The Haydn was lively, if generic; the Handel colorful and exuberant. The chorus
was in good form, and one of the two soprano soloists, silver-and-copper-voiced
Sharon Baker (who looks like Claire Trevor), was exemplary in her rhythmic
energy and crisp diction. Next to her, the sweet-toned coloratura Cyndia
Sieden, perhaps not in her best element here (she's reported to be a superb
Queen of Night), paled in her inability to articulate either words or
feelings.
Another boston mainstay, the Cantata Singers, began their 34th season by
reverting to their origins. David Hoose put together a powerful program of Bach
cantatas and Schütz motets, each of which had at least one moment of
sublimity. Bach's Freue dich, erlöste Schar ("Rejoice, O redeemed
throng"), BWV 30, began life as a secular cantata in praise of a wealthy
landowner. Without changing a note, Bach recast it for the feast of St. John
the Baptist. The highlight is an alto aria that was perfect for Gloria
Raymond's cool fluency, a pastoral gavotte/lullaby ("Come you lost sheep, rise
up from sin's sleep") with long-breathed solo flute (the endearing Christopher
Krueger) and violin (superb concertmaster Danielle Maddon).

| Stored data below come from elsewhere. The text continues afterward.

When orthorhombic Fe4Ni (Fmmm, No. 69) is calculated with r2SCAN, the states at the Fermi level is 0.77 per eV per atom.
Computed values

Within SevenNet-l3i5 (machine-learned potential), monoclinic ordered GeS<sub>0.5</sub>Te<sub>0.5</sub> [Cm, No. 8] (biaxial ε<sub>∥</sub> = +1%, (100) plane) (remark: doubtful: it relaxed to a cell whose proportions differ from the given one's by over 8%) is found to have a softest optical mode frequency at q = 0 (negative if unstable) of 52.09 cm^-1.

V6Ge2P [P-62m] was studied in DFT (PBEsol), where its c<sub>33</sub> equals 285.7 GPa, its c<sub>44</sub> equals 89.41 GPa, its ν (Hill average) equals 0.307, its v<sub>L</sub> (polycrystal) equals 6.798 km/s, its isotropic aggregate V<sub>S</sub> equals 3.589 km/s and its Debye temperature derived from elastic moduli equals 506.6 K.

Within DFT (PBEsol), monoclinic GeS<sub>3</sub>SeZn<sub>2</sub> [Cm, No. 8] is found to have an E<sub>f</sub> of -0.58 eV/atom.

Within rev-vdW-DF2, MgIrRhAl [F-43m] is found to have an E<sub>f</sub> of -0.77 eV/atom.

Measurements on SrFeO3 (Pm-3m) find a saturation moment per atom of 0.7 μB (in a saturating field, 4 K, pulsed-field magnetization along [111]). cubic perovskite SrFeO3 [Pm-3m] was studied in M06-SX, where its magnetic moment equals 0.80 μB per atom.

Na [Im-3m] (-1.5% biaxial strain in the (111) plane) was studied in r2SCAN+D3(BJ)-ATM (remark: doubtful: the k-mesh, or the interpolation on it, may be too coarse), where its total energy per atom referenced to zero strain equals 0.717 meV per atom.

trigonal AsGaHK [P3m1, No. 156] was studied in PET-OMAD-S (machine-learned potential), where its softest optical mode frequency at q = 0 (negative if unstable) equals 119.2 cm^-1.

LiAgAsCl6 [C2] was studied in r2SCAN meta-GGA (remark: doubtful: two programs disagree under PBEsol), where its cell length a equals 6.971 angstrom, its b-axis lattice constant equals 11.48 angstrom and its unit cell dimension c equals 6.546 angstrom.

Within DFT (PBEsol), hexagonal AsBeNa [P-6m2, No. 187] (remark: doubtful) is found to have a softest optical mode frequency at q = 0 (negative if unstable) of 135.6 cm^-1, a ⟨ε<sub>∞</sub>⟩ of 7.761 and a n<sub>avg</sub> (long-wavelength limit, mean over directions) of 2.786.

CuGa₂AsS₂ [I4̄m2, no. 119] was studied in DFT (PBEsol) (remark: without LO-TO splitting), where its maximum zone-center phonon frequency (no LO-TO splitting) equals 344 cm^-1.

cubic AuCu<sub>4</sub>Pd [F-43m, No. 216] was studied in r2SCAN meta-GGA (remark: without LO-TO splitting), where its maximum zone-center phonon frequency (no LO-TO splitting) equals 356 cm^-1.

Within SG4, Sn4RuP4 [P1] is found to have a volume of 21.5 Å3/atom.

This was answered by Schütz's Wo der Herr nicht das Haus bauet
("Unless the Lord build the house, those who build it labor in vain"), with its
astonishing cornet punctuation (Fred Holmgren on trumpet). Then Bach's Ich
glaube, lieber Herr ("I believe, dear Lord"), BWV 109, which is actually a
cry for help to cure unbelief. After a magnificent opening chorus, with trumpet
and circling oboe (Peggy Pearson), comes a self-tormented tenor recitative
that's like the inner dialogue of a George Herbert poem (Gerald Gray a bit
stiff and strained), and a firmly resolved alto solo (Lynn Torgove excelling in
her new low range) with two gloriously wreathing oboes (Pearson and Barbara
LaFitte).
Then a heavenly Schütz Our Father and more Bach: the compact Du
Friedefürst ("Thou Prince of Peace"), BWV 116, whose highpoints are a
poignant lament for alto (Majie Zeller) and oboe d'amore (Pearson), a
delectable trio (soprano Karyl Ryczek, Gray, and bass Benjamin Cole), and a
quiet ending. Cellist Beth Pearson and organist Michael Beattie supplied the
eloquent continuo.
You can count on the Cantata chorus and orchestra to function at the highest
levels. The soloists, drawn from the chorus, are more hit-and-miss. Raymond,
Torgove, Zeller, and veteran bass John Graef were fine -- others less so. But
Hoose's incisive, insightful conducting and his uncanny ability to put together
moving and thoughtful programs remain the Cantata Singers' central glories.